Amongst messages appearing in midas.log:
Thu Dec 23 11:59:08 2010 [ODBEdit28,INFO] Client 'unknown' on buffer 'SYSMSG' removed by bm_open_buffer because client pid 20463 does not exist
Thu Dec 23 11:59:09 2010 [ODBEdit43,INFO] Client 'unknown' on buffer 'SYSMSG' removed by cm_watchdog because client pid 20465 does not exist
Thu Dec 23 12:11:21 2010 [ODBEdit,ERROR] [odb.c:1061:db_open_database,ERROR] Removing client 'ODBEdit11', pid 21536, index 27 because the pid no longer exists
Thu Dec 23 17:06:15 2010 [ODBEdit,ERROR] [odb.c:988:db_open_database,ERROR] maximum number of clients exceeded
Thu Dec 23 12:10:30 2010 [ODBEdit9,ERROR] [odb.c:3247:db_get_value,ERROR] "Name" is of type NULL, not STRING
The last message about <"Name" is of type NULL> appears during normal operation of the ND280 DAQ, leading me into these investigations.
Notes:
a) the script runs at most 50 copies of odbedit, never exceeding midas.h MAX_CLIENTS value 64, so one does not expect to see messages about "maximum number of
clients exceeded"
b) the script runs 50 copies of odbedit in parallel, increasing the likelihood of whatever race condition is causing this. In the ND280 system, likelihood of failure is
increased by the large number of running clients (10-20-30 clients), each client running periodic cm_watchdog, to collide with new client creation or destruction.

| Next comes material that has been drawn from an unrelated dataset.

(tenfold, with differences under 50% off and 85% right in sign). No transition metal's rate was checked, nor the slowing at low pressure. These rates aren't in the simulation.", "Mo((CH3)3CN)2(N(CH3)2)2": {"fastest_at_400_°C": "Mo((CH3)3CN)2(N(CH3)2)2 → Mo(CH3C(CH3)N)((CH3)3CN)(N(CH3)2)2 + CH3", "log10 of a ceiling on the calculated channels' forward rate per second at 200, 300 and 400 °C": {"ωB97M-V": [-6.4, -2.9, 0.1], "PBE0-D3(BJ)": [-5.2, -2.0, 0.5], "r²SCAN-D4": [-5.2, -1.6, 1.5], "ωB97M(2)": [-6.3, -3.0, -0.6]}}, "SiH3N(CH3)2": {"fastest_at_400_°C": "SiH3N(CH3)2 → SiHN(CH3)2 + H2", "log10 of the calculated channels' forward rate per second at 200, 300 and 400 °C": {"ωB97M-V": [-14.8, -9.8, -6.3], "PBE0-D3(BJ)": [-13.4, -8.7, -5.3], "r²SCAN-D4": [-12.9, -8.2, -4.8], "ωB97M(2)": [-15.8, -10.6, -7.0], "CCSD(T)": [-15.0, -10.0, -6.5]}}}}, "simulated_growth": {"about": "Simulated every 25 °C. Growth is the metal's atoms a nm² in the last cycle, and counts from 0.15. It's unlimited, as in chemical vapour deposition, if it's over 30 or if a dose of the precursor by itself still deposits over a quarter as much after 200 to 1,600 s of it, on the shared steps, which lack any traps that this cycle's add. That deposit may then still be changing, by tenfold or more. What one reactant deposits otherwise is named at about that share, and etching is a net loss of the metal. Such rates assume an endless supply of gas. Self-limited growth needn't be saturated, since the cycle may clear the residues that stop a reactant by itself: in one such cycle, a tenfold dose of Al(CH3)3 gave 2 to 7 times as much Al at 300 to 500 °C. A window is where growth is self-limited, the metal's share of the deposit is within 9 at.% of the film's, the precursor doesn't go on depositing with its residues, and no foreign solid is named. One is named only if it's favoured at the end of every dose (in unlimited growth, of the precursor's), among the elements and the incomplete set of compounds, nearly all binary, that were calculated. The face also has to hold over one atom a nm² of each of its foreign elements, even if only in whole ligands, so a solid may be favoured within a window too. Of several, the one that gains most for each of its atoms is named, though another may be more stable. That test can rest on a trace of adatoms, whose chemical potential is numerically unsure by 0.3 eV or more, and which may be far too few for that solid to grow. All four functionals put every checked deposition from a halide, a carbonyl or RuO4 too far uphill, by about half of its enthalpy's mean size, so a lack of growth, or etching, may be false even where they agree.", "doubt": "Any metal from the precursor by itself grows at this compound face's rates, though it would soon cover the face, so such growth may be false. The precursor's carbon has no sink in the model's main runs, so any that stays shuts the face, and limits the growth by assumption. A lack of deposition by the precursor alone, or a window's upper end, is therefore no sign that it's stable. In the other limit, if its carbon can also become graphite with no barrier, which may be too easy, the precursor alone first goes on depositing at 500 °C in rev-vdW-DF2. Only bare C atoms and chains become graphite, so any other fragments can jam the face, and delay that by over 100 K. Near or below the simulated amounts of N* and Si*, DFT's layers rebuild the face or react, so their saturation is unsure, and a real face may go on reacting.", "rev-vdW-DF2": {"outcomes": {"50 to 250 °C": "no growth of MoSi2, with solid Si3N4 favoured", "275 to 375 °C": "self-limited growth, off the film's composition, with solid Si3N4 favoured", "400 °C": "self-limited growth, with solid Si3N4 favoured", "425 to 650 °C": "unlimited growth, with solid Si3N4 favoured; a dose converts or removes nearly all of the main solid within reach, so the amounts may depend on that assumed depth"}, "°C": [100, 150, 200, 250, 300, 350, 400], "Mo in a cycle": [0, 0, 0.011, 0.041, 0.68, 3.8, 16], "Si in a cycle": [0, 0, 0.022, 0, 0, 0, 32], "Mo from the precursor alone, with no sink for its carbon": [0, 0, 0.011, 0.012, 0.012, 0, 0], "Mo from the precursor alone, if its residues can form solids, and its carbon graphite, with no barrier": [0, 0, 0.028, 0.023, 0.016, 0.0064, 0], "still_changing_in_the_last_cycle": "150 to 300 °C", "C left in broken ligands by its first dose": [0.15, 0.19, 0, 0, 0, 0.0057, 0], "at_250_°C_where_the_cycles_give_no_growth": {"left_on_each_nm2": {"N*": 12, "(CH3)3CN*": 2.4, "H*": 1.3, "NH*": 0.53}, "most_limiting_step": "(CH3)3CN* → CH3C(CH2)(CH3)N* + H*, in the dose and purge of SiH3N(CH3)2. Its barrier on the bare face is 1.81 eV. Made ten times faster both ways, it raises the growth a few cycles later from 0.04 to 0.17, the most of 17 tried that pile up no residue. Over the last 20 of 200 more cycles the mean growth is 0.19 with that haste, and 0.04 without."}}, "r²SCAN+rVV10": {"outcomes": {"50 to 225 °C": "no growth of MoSi2, with solid Si3N4 favoured", "250 to 300 °C": "self-limited growth, off the film's composition, with solid Si3N4 favoured; the precursor by itself deposits more if its residues can form MoN", "325 to 375 °C": "self-limited growth, off the film's composition, with solid Si3N4 favoured", "400 to 425 °C": "unlimited growth, off the film's composition, with solid Si3N4 favoured", "450 to 650 °C": "unlimited growth, with solid Si3N4 favoured; a dose converts or removes nearly all of the main solid within reach, so the amounts may depend on that assumed depth"}, "°C": [100, 150, 200, 250, 300, 350, 400], "Mo in a cycle": [0, 0, 0.062, 0.5, 2.4, 6.1, 44], "Si in a cycle": [0, 0, 0.12, 0, 0, 0, 0.87], "Mo from the precursor alone, with no sink for its carbon": [0, 0, 0.022, 0.025, 0.0059, 0, 0], "the same if its residues can form solids": [0, 0, 0.025, 0.18, 1.1, 0, 0], "Mo from the precursor alone, if its residues can form solids, and its carbon graphite, with no barrier": [0, 0, 0.025, 0.18, 1.1, 0, 0], "still_changing_in_the_last_cycle": "150 to 250 °C", "C left in broken ligands by its first dose": [0.03, 0.4, 0.034, 0, 0, 0, 0], "at_225_°C_where_the_cycles_give_no_growth": {"left_on_each_nm2": {"NH*": 14, "(CH3)3CN*": 2.8, "H*": 2.5, "N*": 0.69}, "most_limiting_step": "(CH3)3CN* + H* → (CH3)3CNH*, in the dose and purge of SiH3N(CH3)2. Its barrier on the bare face is 1.71 eV. Made ten times faster both ways, it raises the growth a few cycles later from 0.1 to 0.39, the most of 18 tried that pile up no residue. Over the last 20 of 200 more cycles the mean growth is 0.35 with that haste, and 0.12 without."}}, "optB88-vdW": {"outcomes": {"50 to 300 °C": "no growth of MoSi2, with solid Si3N4 favoured", "325 to 400 °C": "self-limited growth, off the film's composition, with solid Si3N4 favoured", "425 °C": "self-limited growth, with solid Si3N4 favoured; a dose converts or removes nearly all of the main solid within reach, so the amounts may depend on that assumed depth", "450 °C": "self-limited growth", "475 to 650 °C": "unlimited growth, with solid Si3N4 favoured; a dose converts or removes nearly all of the main solid within reach, so the amounts may depend on that assumed depth"}, "°C": [100, 150, 200, 250, 300, 350, 400], "Mo in a cycle": [0, 0, 0.023, 0.046, 0.12, 2.0, 5.1], "Si in a cycle": [0, 0, 0.046, 0.093, 0, 0, 0.16], "Mo from the precursor alone, with no sink for its carbon": [0, 0, 0.023, 0.0057, 0.012, 0.022, 0], "Mo from the precursor alone, if its residues can form solids, and its carbon 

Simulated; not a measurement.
{"material": "amorphous SiO₂/largely crystalline HfO₂ with an oxide layer of 50% Ce and 50% Cs, at 3.6×10¹⁴ cations/cm²", "family": "thinner and thicker dipole layers between amorphous silica and largely crystalline hafnia", "design": {"dopant": "Ce", "codopant": "Cs", "share": 50, "cations": 4}, "added_cations_1e14_per_cm2": {"Ce": 1.81, "Cs": 1.81}, "method": "Learned potentials made this structure. NEP89 quenched the two films, and PET-MAD relaxed them, and then, with every mass set to 25 u, melted the middle of the stack at 5000 K, held it at 3200 K for 4.5 ps, cooled it to 1400 K in 9 ps and then to 100 K, and relaxed it. r²SCAN at 500 eV (PAW, Γ point, dipole correction) then relaxed it for up to 12 steps, towards 0.12 eV/Å. Atoms tagged 0 stayed where the potentials put them, and those tagged 2 moved as one body. The undoped stacks' and crystalline oxides' values were calculated beforehand in the DFT code, with the same PAW files. A threshold shift is the vacuum step of a blank, which is the same stack with a layer of HfO₂, less this stack's. The blank's layer has as many cations as this one. What HSE06 adds to the blank is taken from a blank with eight. No cell was tested for whether bonds still join the silica to the hafnia.", "check_against_measurements": "At this dose the method failed its check. With La, Al and Y, mean shifts from the blank were 0.165 V off, where predicting no shift gives 0.166, though the three came out in the measured order. From the stack with no layer, which wasn't the check's zero, they were 0.05 V off. The measured values were interpolated or scaled from other doses, and the other elements and quantities are unchecked at this one. No measured shift was compared for Ce. No measured shift was compared for Cs.", "limits": "There is no silicon channel, gate metal or fixed charge, and the layer was put at the interface by hand. The potentials have no explicit long-range electrostatics. PET-MAD's energies favour large dipoles more than r²SCAN's do, so it probably exaggerates differences between layers. The slab's free faces can set its gap. The melt's height is fixed by an assumed volume for each oxide, which the added thickness mostly repeats.", "note": "This is one small glass. Its step scatters from glass to glass by 0.6 to 1.2 V, depending on the layer, so only the mean of many is a prediction. A state's shares are as the DFT code divides it among the atoms, and another division would give other shares.", "zero_of_the_shifts": "The blank only adds HfO₂ to HfO₂, which should shift nothing, yet its vacuum step lies 0.21 ± 0.05 V from that of the stack with no layer, for an unknown cause. So the zero of these shifts is unsure by about that much, and those from the blank were mostly more negative than the measured ones.", "threshold_shift_of_all_cells_V": {"mean": -0.886, "standard_error": 0.075, "cells": 119, "mean_from_the_stack_with_no_layer": -0.658}, "r2SCAN": {"vacuum_step_hafnia_less_silica_eV": -0.301, "slab_gap_eV": 1.18, "highest_filled_state_shares": {"O": 0.9, "Si": 0.0, "Hf": 0.04, "Ce": 0.05, "Cs": 0.0}, "lowest_empty_state_shares": {"O": 0.04, "Si": 0.0, "Hf": 0.0, "Ce": 0.96, "Cs": 0.0}, "threshold_shift_V": -1.073, "largest_force_left_eV_per_angstrom": 0.119, "dopants": {"Ce": {"effective_coordination_number": 4.68, "oxygen_bond_angstrom": 2.231, "share_of_its_oxygens_on_Si": 0.6, "share_of_its_oxygens_on_Hf": 0.5}, "Cs": {"effective_coordination_number": 7.51, "oxygen_bond_angstrom": 3.244, "share_of_its_oxygens_on_Si": 0.63, "share_of_its_oxygens_on_Hf": 0.37}}, "Si_O_Si_bridges": 45, "oxygens_on_one_Si": 6, "O_O_bonds": 0}, "structure_from_the_learned_potentials": {"cell_angstrom": [10.5, 10.5, 28.0], "elements": "O O O O Si O Si O O O O O Si O O Si Si Si O Si Si O O O Si O Si O O Si O O O Si O O O O O Si Si O O Si O O O O O Si Si O O O O O O Si Si O Si O O O Si Si O O Si O O Si O Hf Hf O O O O O O O O O O O O Hf O O Hf Hf O O O Hf Hf O O Hf O Hf Hf O Hf Hf Hf Hf O O Hf O Hf O O O O O O O O O O Hf O O O O Hf Hf Hf Hf O O O O Hf O Hf O O Hf O O O O Ce Cs O O Cs Ce O", "tags": "010011110010000101000110111100010010000011101100100010111111000110101101212112222211122112221222111211121121112222121111211121222112122222212111111111111", "positions_angstrom": [[7.958, 3.794, 7.624], [6.167, 8.54, 10.028], [5.118, 6.359, 5.324], [9.864, 5.05, 6.073], [2.901, 9.674, 9.566], [0.883, 2.849, 9.814], [3.213, 4.369, 10.877], [5.023, 7.86, 12.49], [9.252, 0.925, 7.775], [0.346, 1.408, 5.642], [4.709, 4.537, 11.494], [6.62, 9.999, 7.638], [1.799, 3.466, 8.586], [5.679, 4.941, 7.412], [5.818, 0.955, 5.465], [1.859, 7.33, 11.141], [1.825, 1.175, 6.32], [6.146, 8.617, 11.677], [1.164, 7.209, 6.53], [4.845, 2.131, 6.015], [5.746, 4.946, 5.78], [6.443, 3.791, 9.673], [6.423, 2.425, 11.785], [1.703, 10.051, 6.325], [1.655, 1.909, 10.914], [2.419, 5.797, 10.896], [8.169, 6.407, 11.882], [7.161, 5.083, 11.938], [5.318, 7.782, 7.653], [0.31, 5.913, 7.104], [3.46, 8.271, 5.979], [2.647, 3.008, 11.63], [8.858, 8.914, 8.804], [5.643, 9.071, 8.587], [2.885, 8.551, 10.737], [2.117, 8.838, 8.404], [7.311, 4.863, 5.315], [4.976, 3.59, 5.263], [1.847, 2.175, 7.608], [2.095, 8.552, 6.805], [9.582, 7.512, 9.416], [10.031, 9.598, 12.993], [7.578, 0.715, 9.877], [9.296, 1.217, 6.146], [9.212, 6.244, 13.088], [3.207, 3.901, 9.294], [4.357, 10.012, 8.904], [9.771, 6.56, 8.13], [8.611, 6.597, 10.344], [6.4, 3.652, 8.096], [5.002, 7.804, 6.053], [8.697, 2.614, 5.569], [0.47, 7.61, 10.3], [8.28, 0.032, 5.596], [10.006, 0.074, 10.33], [8.577, 1.13, 12.263], [3.507, 7.762, 14.852], [8.894, 0.04, 9.117], [7.177, 1.008, 11.441], [1.683, 7.515, 12.725], [6.719, 10.214, 6.0], [3.318, 1.574, 5.742], [5.481, 2.404, 7.525], [0.736, 1.348, 12.135], [9.971, 0.31, 11.962], [8.514, 4.124, 6.127], [2.378, 0.608, 10.189], [6.064, 8.851, 5.376], [6.203, 3.957, 11.236], [6.278, 10.257, 11.991], [1.253, 4.799, 7.837], [2.275, 6.946, 14.162], [6.272, 2.473, 20.913], [8.81, 9.514, 18.25], [7.737, 2.471, 22.306], [2.081, 2.502, 17.053], [10.106, 4.186, 19.154], [1.019, 5.974, 20.916], [1.019, 9.478, 20.913], [1.022, 2.477, 20.923], [8.995, 9.487, 20.715], [3.783, 7.727, 22.672], [4.685, 9.598, 17.098], [10.103, 2.647, 17.102], [0.943, 7.199, 15.076], [6.589, 4.219, 22.735], [3.746, 9.488, 20.716], [0.851, 0.844, 17.463], [6.092, 4.485, 15.131], [3.781, 4.225, 22.682], [5.159, 7.722, 21.206], [7.742, 5.97, 22.304], [7.296, 2.353, 16.98], [1.344, 7.726, 22.725], [8.997, 2.474, 20.724], [5.153, 0.724, 21.205], [5.996, 4.03, 17.069], [3.015, 5.524, 13.914], [7.577, 7.542, 18.368], [10.403, 0.727, 21.208], [4.907, 0.782, 19.12], [5.993, 7.942, 17.171], [3.328, 9.409, 18.603], [6.594, 7.722, 22.731], [3.606, 5.946, 18.574], [6.122, 0.74, 17.536], [7.742, 9.475, 22.302], [3.498, 2.453, 18.621], [10.183, 0.792, 19.098], [2.392, 0.718, 18.879], [2.491, 5.974, 22.302], [6.269, 9.473, 20.916], [2.49, 2.475, 22.31], [9.029, 4.226, 22.679], [5.038, 6.012, 17.041], [1.337, 0.724, 22.734], [2.389, 4.196, 19.014], [6.598, 7.469, 15.272], [2.361, 7.615, 18.731], [9.705, 10.494, 16.776], [9.028, 0.723, 22.68], [10.148, 7.796, 18.938], [4.912, 4.177, 18.957], [8.865, 6.024, 18.639], [6.586, 0.724, 22.731], [2.192, 5.78, 17.045], [3.779, 0.727, 22.678], [1.341, 4.228, 22.737], [10.406, 7.727, 21.203], [8.716, 2.496, 18.532], [0.94, 7.483, 17.173], [10.405, 4.223, 21.211], [7.65, 4.445, 18.266], [8.996, 5.976, 20.719], [9.033, 7.728, 22.672], [3.749, 5.972, 20.719], [2.49, 9.478, 22.3], [3.746, 2.479, 20.724], [5.154, 4.22, 21.21], [10.149, 5.722, 17.134], [6.27, 5.97, 20.92], [0.973, 4.181, 17.594], [4.856, 7.746, 19.016], [9.48, 8.089, 16.421], [7.193, 9.623, 16.954], [4.791, 2.353, 17.025], [9.295, 8.045, 14.438], [3.525, 10.458, 13.882], [1.726, 9.465, 17.123], [7.533, 7.895, 12.224], [8.856, 3.363, 14.4], [5.103, 6.249, 14.307], [7.657, 0.702, 18.873]]}, "structure_after_r2SCAN": {"cell_angstrom": [10.5, 10.5, 28.0], "elements": "O O O O Si O Si O O O O O Si O O Si Si Si O Si Si O O O Si O Si O O Si O O O Si O O O O O Si Si O O Si O O O O O Si Si O O O O O O Si Si O Si O O O Si Si O O Si O O Si O Hf Hf O O O O O O O O O O O O Hf O O Hf Hf O O O Hf Hf O O Hf O Hf Hf O Hf Hf Hf Hf O O Hf O Hf O O O O O O O O O O Hf O O O O Hf Hf Hf Hf O O O O Hf O Hf O O Hf O O O O Ce Cs O O Cs Ce O", "tags": "010011110010000101000110111100010010000011101100100010111111000110101101212112222211122112221222111211121121112222121111211121222112122222212111111111111", "positions_angstrom": [[7.958, 3.794, 7.624], [6.192, 8.556, 10.007], [5.118, 6.359, 5.324], [9.864, 5.05, 6.073], [2.898, 9.689, 9.556], [0.866, 2.86, 9.8], [3.188, 4.383, 10.865], [4.959, 7.926, 12.401], [9.252, 0.925, 7.775], [0.346, 1.408, 5.642], [4.68, 4.556, 11.483], [6.62, 9.999, 7.638], [1.799, 3.466, 8.586], [5.679, 4.941, 7.412], [5.818, 0.955, 5.465], [1.849, 7.348, 11.07], [1.825, 1.175, 6.32], [6.121, 8.665, 11.644], [1.164, 7.209, 6.53], [4.845, 2.131, 6.015], [5.746, 4.946, 5.78], [6.42, 3.793, 9.665], [6.4, 2.451, 11.768], [1.703, 10.051, 6.325], [1.638, 1.919, 10.9], [2.406, 5.811, 10.836], [8.131, 6.436, 11.85], [7.123, 5.124, 11.877], [5.318, 7.782, 7.653], [0.31, 5.913, 7.104], [3.46, 8.271, 5.979], [2.618, 3.026, 11.616], [8.858, 8.914, 8.804], [5.643, 9.071, 8.587], [2.896, 8.555, 10.698], [2.117, 8.838, 8.404], [7.311, 4.863, 5.315], [4.976, 3.59, 5.263], [1.847, 2.175, 7.608], [2.095, 8.552, 6.805], [9.574, 7.52, 9.4], [9.952, 9.601, 12.919], [7.558, 0.73, 9.849], [9.296, 1.217, 6.146], [9.161, 6.284, 13.055], [3.208, 3.889, 9.287], [4.357, 10.012, 8.904], [9.771, 6.56, 8.13], [8.6, 6.617, 10.325], [6.4, 3.652, 8.096], [5.002, 7.804, 6.053], [8.697, 2.614, 5.569], [0.476, 7.629, 10.226], [8.28, 0.032, 5.596], [9.998, 0.1, 10.299], [8.568, 1.182, 12.213], [3.379, 7.845, 14.735], [8.877, 0.041, 9.107], [7.162, 1.043, 11.411], [1.608, 7.578, 12.619], [6.719, 10.214, 6.0], [3.318, 1.574, 5.742], [5.481, 2.404, 7.525], [0.722, 1.352, 12.116], [9.945, 0.331, 11.926], [8.514, 4.124, 6.127], [2.373, 0.627, 10.168], [6.064, 8.851, 5.376], [6.171, 3.979, 11.223], [6.268, 10.294, 11.967], [1.253, 4.799, 7.837], [2.133, 7.03, 14.07], [6.164, 2.622, 20.608], [8.718, 9.669, 17.989], [7.629, 2.62, 22.0], [1.993, 2.65, 16.741], [10.004, 4.335, 18.845], [0.911, 6.122, 20.611], [0.912, 9.627, 20.607], [0.914, 2.625, 20.617], [8.887, 9.635, 20.41], [3.675, 7.876, 22.366], [4.612, 9.738, 16.797], [10.011, 2.782, 16.817], [0.775, 7.383, 14.908], [6.482, 4.368, 22.43], [3.638, 9.636, 20.411], [0.754, 0.991, 17.161], [5.989, 4.562, 14.851], [3.674, 4.374, 22.377], [5.051, 7.87, 20.901], [7.634, 6.119, 21.999], [7.213, 2.497, 16.691], [1.237, 7.875, 22.419], [8.89, 2.623, 20.418], [5.045, 0.872, 20.9], [5.908, 4.148, 16.793], [2.835, 5.587, 13.842], [7.477, 7.706, 18.144], [10.296, 0.875, 20.902], [4.789, 0.911, 18.807], [5.93, 8.088, 16.922], [3.25, 9.581, 18.308], [6.487, 7.87, 22.426], [3.518, 6.094, 18.282], [6.04, 0.881, 17.245], [7.634, 9.624, 21.996], [3.395, 2.594, 18.314], [10.069, 0.925, 18.782], [2.276, 0.876, 18.58], [2.384, 6.122, 21.996], [6.161, 9.622, 20.611], [2.382, 2.624, 22.005], [8.921, 4.374, 22.374], [4.956, 6.151, 16.733], [1.23, 0.872, 22.429], [2.293, 4.338, 18.711], [6.629, 7.535, 15.061], [2.287, 7.779, 18.486], [9.624, 10.605, 16.467], [8.921, 0.872, 22.375], [10.072, 7.925, 18.696], [4.812, 4.323, 18.648], [8.767, 6.174, 18.346], [6.478, 0.872, 22.425], [2.097, 5.954, 16.787], [3.672, 0.875, 22.373], [1.233, 4.376, 22.431], [10.299, 7.875, 20.898], [8.62, 2.649, 18.241], [0.86, 7.651, 16.984], [10.298, 4.372, 20.905], [7.557, 4.604, 17.957], [8.888, 6.125, 20.414], [8.926, 7.876, 22.367], [3.641, 6.12, 20.414], [2.383, 9.627, 21.995], [3.639, 2.627, 20.419], [5.046, 4.369, 20.905], [10.054, 5.865, 16.843], [6.162, 6.118, 20.614], [0.883, 4.33, 17.301], [4.768, 7.89, 18.707], [9.343, 8.22, 16.338], [7.117, 9.761, 16.652], [4.699, 2.484, 16.727], [9.065, 8.119, 14.376], [3.441, 10.543, 13.883], [1.655, 9.61, 16.837], [7.488, 7.92, 12.188], [8.827, 3.504, 14.221], [4.967, 6.33, 14.161], [7.55, 0.855, 18.577]]}, "run_times": ["melt and quench of 2 cells with the learned potential PET-MAD, 64 runs (153 atoms): 3,071 to 5,132 s each on 4 vCPUs (AMD EPYC, Intel Xeon).", "r²SCAN relaxation, 125 runs (153 atoms): 310 to 4,930 s each on 16 vCPUs (AMD EPYC, Intel Xeon).", "HSE06 single point, 4 runs (153 atoms): 398 to 984 s each on 16 vCPUs (AMD EPYC, Intel Xeon).", "r²SCAN relaxation, with no result as it passed its time limit: 21,604 s on 16 vCPUs (AMD EPYC)."]}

c) in other experiments, we do not see this (ok, we do have midas meltdowns once in a while) because (1) we tend to have fewer clients (reduced frequency of
cm_watchdog), (2) we tend to not start and stop midas clients too often (reduced frequency of running client creation and destruction). (NB it seems like ND280 people
tend to run many scripts containing odbedit commands, so they effectively start and stop midas clients more often than usual).
#!/usr/bin/perl -w
#$cmd = "odbedit -c \'scl -w\' &";
$cmd = "odbedit -c \'ls -l /system/clients\' &";
for (my $i=0; $i<50; $i++)
{
system $cmd;
}
#end |